If you did not use the ROWDEPENDENCIES clause for some of your replicated tables, then you can improve the performance of parallel propagation for these tables by minimizing transaction dependencies.

In this case, certain application conditions can establish dependencies among transactions that force Oracle to serialize the propagation of deferred transactions. When several unrelated transactions modify the same data block in a replicated table, Oracle serializes the propagation of the corresponding transactions to remote destinations.

To minimize transaction dependencies created at the data block level, avoid situations that concentrate data block modifications into one or a small number of data blocks. For example, when a replicated table experiences a high degree of INSERT activity, you can distribute the storage of new rows into multiple data blocks by creating multiple free lists for the table.

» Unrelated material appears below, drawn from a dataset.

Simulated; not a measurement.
{"formula": "TiTa5Nb4", "space_group": "C2/m", "property": "plasma frequency and Fermi velocity", "method": {"name": "r²SCAN", "program": "The DFT code and BoltzTraP2 26.3.1", "known_error": "In our tests on 28 metals, its plasma frequencies missed the measured ones by 13% in the median and were mostly too high, most of all in the magnets Fe and FeSn, at 1.7 and 2.6 times the measured."}, "notes": ["The sums over the Fermi surface are at 300 K, without spin–orbit coupling. The plasma frequency is Drude's, unscreened. All electrons are taken to have one mean free path λ, which isn't calculated. Correlations that make electrons heavier are left out."], "caution": "Some of these results are doubtful; see the notes after them.", "structure": {"cell": {"a": 13.646, "b": 4.652, "c": 5.712, "beta": 98.44}, "sites": [["Ti", "2a", 0, 0, 0], ["Ta", "2c", 0, 0, 0.5], ["Ta", "4i", 0.1995, 0, 0.8993], ["Ta", "4i", 0.4021, 0, 0.2913], ["Nb", "4i", 0.1995, 0, 0.3964], ["Nb", "4i", 0.3996, 0, 0.7954]], "relaxed_in": "r²SCAN", "starting_structure": "a calculated one from the Alexandria database"}, "values": {"plasma_frequency_eV": 5.55, "rms_fermi_velocity_1e5_m_per_s": 3.83, "resistivity_times_mean_free_path_1e-16_ohm_m2": 6.76, "lowest_plasma_frequency_eV": 5.29, "highest_plasma_frequency_eV": 5.7, "resistivity_times_mean_free_path_along_best_axis_1e-16_ohm_m2": 6.38, "resistivity_times_mean_free_path_along_worst_axis_1e-16_ohm_m2": 7.45}, "ground_state": {"method": "r²SCAN", "program": "dft", "energy_above_hull_meV_per_atom": 25, "magnetic_order": "none"}, "notes_on_the_results": {"notes": ["The plasma frequency is 5.70 eV along b, 5.65 at 23° from [101] and 5.29 at 22° from [10−1], with a root mean square of 5.55. On their own k-mesh, these sums have 1.44 states per eV and atom at the Fermi level.", "The resistivity times λ is 6.38 × 10⁻¹⁶ Ω m² along b, 6.54 at 25° from [101] and 7.45 at 20° from [10−1], with a harmonic mean of 6.76.", "A check of the slopes at some points suggests that the interpolation makes the plasma frequency about 4% too low."]}, "run_times": {"this_property": ["r²SCAN single point with band energies, 27 runs (10 atoms, 270 k-points): from 9 s (bands at 119 k-points) to 39 s (bands at 1,402 k-points) on 16 vCPUs (AMD EPYC), summing to 13 min.", "BoltzTraP2, band interpolation and Boltzmann transport, 4 runs (10 atoms, 11 bands): from 3 s (119 irreducible k-points) to 36 s (2,482 irreducible k-points) on 4 vCPUs (AMD EPYC), summing to 51 s.", "BoltzTraP2, band interpolation and Boltzmann transport, 2 runs (10 atoms, 11 bands): 2.7 min (7,547 irreducible k-points) and 14 min (15,425 irreducible k-points) on 32 vCPUs.", "Together these used 12 vCPU-hours."]}}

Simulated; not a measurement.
{"formula": "Ag2In2TeS3", "space_group": "C2", "property": "Seebeck coefficient against doping and temperature", "of": {"carriers": "electrons"}, "method": {"name": "Boltzmann equation at a constant relaxation time, on r²SCAN's bands with spin–orbit coupling and without rVV10", "program": "The DFT code and BoltzTraP2 26.3.1", "known_error": "In our tests on 18 doped crystals with gaps under 1 eV in r²SCAN, it missed 76 measured coefficients by 24 μV/K in the median, and nine in ten by under 100."}, "notes": ["BoltzTraP2 interpolated the bands from 261 k-points that symmetry leaves distinct, and misses further points near the edges by about 1 meV.", "Each mass is that of one parabolic band with as many electrons and the same conductivity or Seebeck coefficient. Those are of the electrons alone, and count the undoped crystal's own among them.", "The values without an axis are for grains of all orientations side by side. In so low a symmetry the axes are the conductivity's principal ones, which are found anew at each doping and temperature.", "While one sign of carrier conducts, the coefficient depends on how the relaxation time changes with energy, and not on its length. The second set of values has scattering in proportion to the density of states, which in doped crystals missed measurements by more, nearly always falling short, and sometimes had the wrong sign.", "The highest power factor is sought among the dopings of 10¹⁷ to 10²¹ per cm³ that give the coefficient the carriers' own sign, and leave the Fermi level within 0.5 eV of the gap.", "Doping only moves the Fermi level in the static crystal's bands, which is crude at 10²¹ per cm³. Phonon drag and polarons are left out, and whether the crystal can be so doped or so heated isn't calculated.", "The remaining notes are on the crystal's structure and ground state.", "r²SCAN+rVV10 puts Cu's and Ag's filled d levels too high, so such a compound's gap is typically 0.6 to 1.1 eV too narrow, and can close."], "caution": "Some of these results are doubtful; see the notes after them.", "structure": {"cell": {"a": 13.012, "b": 5.93, "c": 6.091, "beta": 116.75}, "sites": [["Ag", "4c", 0.1423, 0, 0.8636], ["In", "4c", 0.1276, 0.4635, 0.3885], ["Te", "2a", 0, 0.7439, 0], ["S", "2b", 0, 0.2295, 0.5], ["S", "4c", 0.2488, 0.2185, 0.2667]], "relaxed_in": "r²SCAN+rVV10", "starting_structure": "a calculated one, made by putting other elements into a structure from the Materials Project or the Crystallography Open Database and relaxing it with the learned potential PET-OMat"}, "values": {"net_doping_per_cm3": [1e+18, 1e+19, 1e+20, 1e+21], "seebeck_coefficient_microvolt_per_K": {"300 K": [-227, -80, -24, null], "600 K": [-320, -145, -49, null], "900 K": [-357, -195, -73, null]}, "seebeck_coefficient_with_scattering_by_density_of_states_microvolt_per_K": {"300 K": [-176, -42, -3, null], "600 K": [-258, -88, -7, null], "900 K": [-301, -129, -15, null]}, "seebeck_coefficient_by_axis_microvolt_per_K": {"best conducting": {"300 K": [-227, -80, -24, null], "600 K": [-319, -144, -48, null], "900 K": [-356, -194, -72, null]}, "second": {"300 K": [-226, -80, -24, null], "600 K": [-319, -145, -49, null], "900 K": [-357, -195, -73, null]}, "third": {"300 K": [-228, -81, -25, null], "600 K": [-322, -147, -50, null], "900 K": [-358, -197, -74, null]}}, "conductivity_over_relaxation_time_1e18_per_ohm_m_s": {"300 K": [0.21, 1.8, 11, null], "600 K": [0.19, 1.7, 11, null], "900 K": [0.19, 1.6, 11, null]}, "conductivity_over_relaxation_time_by_axis_1e18_per_ohm_m_s": {"best conducting": {"300 K": [0.23, 2.0, 12, null], "600 K": [0.2, 1.8, 12, null], "900 K": [0.2, 1.7, 11, null]}, "second": {"300 K": [0.22, 1.9, 12, null], "600 K": [0.19, 1.8, 12, null], "900 K": [0.2, 1.6, 11, null]}, "third": {"300 K": [0.18, 1.6, 11, null], "600 K": [0.17, 1.5, 10, null], "900 K": [0.17, 1.4, 10, null]}}, "undoped_seebeck_coefficient_microvolt_per_K": {"600 K": -501, "900 K": -354}, "undoped_seebeck_coefficient_with_scattering_by_density_of_states_microvolt_per_K": {"600 K": -616, "900 K": -391}, "undoped_seebeck_coefficient_by_axis_microvolt_per_K": {"best conducting": {"600 K": -476, "900 K": -351}, "second": {"600 K": -520, "900 K": -360}, "third": {"600 K": -510, "900 K": -352}}, "undoped_conductivity_over_relaxation_time_1e18_per_ohm_m_s": {"600 K": 0.0029, "900 K": 0.069}, "undoped_conductivity_over_relaxation_time_by_axis_1e18_per_ohm_m_s": {"best conducting": {"600 K": 0.0032, "900 K": 0.075}, "second": {"600 K": 0.003, "900 K": 0.071}, "third": {"600 K": 0.0026, "900 K": 0.062}}, "undoped_carriers_of_each_sign_per_cm3": {"600 K": 1.4e+16, "900 K": 3.8e+17}, "fermi_level_above_the_conduction_band_bottom_eV": {"300 K": [0.0, 0.12, 0.44, null], "600 K": [-0.06, 0.1, 0.43, null], "900 K": [-0.14, 0.06, 0.41, null]}, "conductivity_mass_in_electron_masses": {"300 K": [0.13, 0.15, 0.25, null], "600 K": [0.15, 0.17, 0.25, null], "900 K": [0.17, 0.18, 0.26, null]}, "seebeck_mass_in_electron_masses": {"300 K": [0.12, 0.13, 0.17, null], "600 K": [0.13, 0.14, 0.18, null], "900 K": [0.14, 0.14, 0.18, null]}, "highest_power_factor_over_relaxation_time_1e10_W_per_m_K2_s": {"300 K": 1.3, "600 K": 3.6, "900 K": 6.6}, "doping_at_that_power_factor_per_cm3": {"300 K": 4e+18, "600 K": 1e+19, "900 K": 3e+19}, "seebeck_coefficient_at_that_power_factor_microvolt_per_K": {"300 K": -136, "600 K": -134, "900 K": -133}, "gap_of_these_bands_eV": 0.74}, "ground_state": {"method": "r²SCAN+rVV10", "program": "dft", "energy_above_hull_meV_per_atom": 43, "magnetic_order": "none"}, "notes_on_the_results": {"notes": ["The undoped crystal's own electrons and holes change the coefficient by 10 μV/K or more up to 10¹⁸ per cm³ at 900 K, and the second set's often at heavier doping and lower temperature too. Those values hang on the gap, and on giving electrons and holes the same relaxation time. r²SCAN usually makes a gap too narrow. HSE06 gives these bands a gap of 1.29 eV.", "The bands have a gap of 0.74 eV, against a gap of 0.76 eV without spin–orbit coupling.", "Within 0.3 eV of their bottom, the conduction bands have minima at Γ (one valley).", "The undoped values hang on the gap, and the coefficient above all on the assumption that electrons and holes have the same relaxation time. At 600 K they hold only for a perfect crystal, since a real one's defects can outnumber so few carriers. At 300 K the gap is too wide for the sums to give them.", "A null Seebeck coefficient at one doping is where the Fermi level would lie over 0.5 eV beyond the gap, which wasn't calculated."]}, "run_times": {"this_property": ["r²SCAN single point, 2 runs (8 atoms): 10 s (48 k-points) and 23 s (200 k-points) on 4 vCPUs (AMD EPYC).", "r²SCAN single point with band energies (8 atoms, 120 k-points, bands at 194 k-points): 15 s on 16 vCPUs (AMD EPYC).", "r²SCAN single point with band energies (8 atoms, 120 k-points, bands at 5 k-points): 16 s on 4 vCPUs (AMD EPYC).", "r²SCAN+SOC single point with band energies, 4 runs (8 atoms, 96 k-points): from 29 s (bands at 58 k-points) to 60 s (bands at 91 k-points) on 16 vCPUs (AMD EPYC), summing to 2.5 min.", "BoltzTraP2, band interpolation and Boltzmann transport (8 atoms, 10 bands, 261 irreducible k-points): 16 s on 4 vCPUs (Intel Xeon).", "BoltzTraP2, band interpolation and search for valleys (8 atoms, 10 bands, 261 irreducible k-points): 15 s on 4 vCPUs (Intel Xeon).", "Together these used 50 vCPU-minutes."]}}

If possible, avoid situations where many transactions all update the same small table. For example, a poorly designed application might employ a small table that transactions read and update to simulate sequence number generation for a primary key. This design forces all transactions to update the same data block. A better solution is to create a sequence and cache sequence numbers to optimize primary key generation and improve parallel propagation performance.

Conflict Resolution Mechanisms

The receiving master site in a replication environment detects update, uniqueness, and delete conflicts as follows:

The receiving site detects an update conflict if there is any difference between the old values of the replicated row, which are the values before the modification, and the current values of the same row at the receiving site in either the primary key columns or the columns in an updated column group.
The receiving site detects a uniqueness conflict if a uniqueness constraint violation occurs during an INSERT or UPDATE of a replicated row.
The receiving site detects a delete conflict if it cannot find a row for an UPDATE or DELETE statement because the primary key of the row does not exist.

Note:
To detect and resolve an update conflict for a row, the propagating site must send a certain amount of data about the new and old versions of the row to the receiving site. For maximum performance, tune the amount of data that Oracle uses to support update conflict detection and resolution. For more information, see "Send and Compare Old Values".

Row Identification During Conflict Detection

To detect replication conflicts accurately, Oracle must be able to uniquely identify and match corresponding rows at different sites during data replication. Typically, Oracle's replication facility uses the primary key of a table to uniquely identify rows in the table. When a table does not have a primary key, you must designate an alternate key—a column or set of columns that Oracle can use to uniquely identify rows in the table during data replication.

Caution:

Do not permit applications to update the primary key or alternate key columns of a table. This ensures that Oracle can identify rows and preserve the integrity of replicated data.

Resolution of Data Conflicts

Oracle provides a mechanism that enables you to define a conflict resolution method that resolves a data conflict when detected. Oracle provides several prebuilt conflict resolution methods:

Latest and Earliest Timestamp
Overwrite and Discard
Maximum and Minimum
Additive and Average
Timestamp
Priority Group
Site Priority

If the prebuilt Oracle conflict resolution methods do not meet the needs of your replication environment, then you have the option of writing your own conflict resolution method using PL/SQL and implementing it as a user-defined conflict resolution method. See Chapter 5, "Conflict Resolution Concepts and Architecture" to learn how conflict resolution works.

See Also:

The online help for the Replication Management tool to learn how to implement conflict resolution with the Replication Management tool, and see the Oracle Database Advanced Replication Management API Reference to learn how to implement conflict resolution using the replication management API.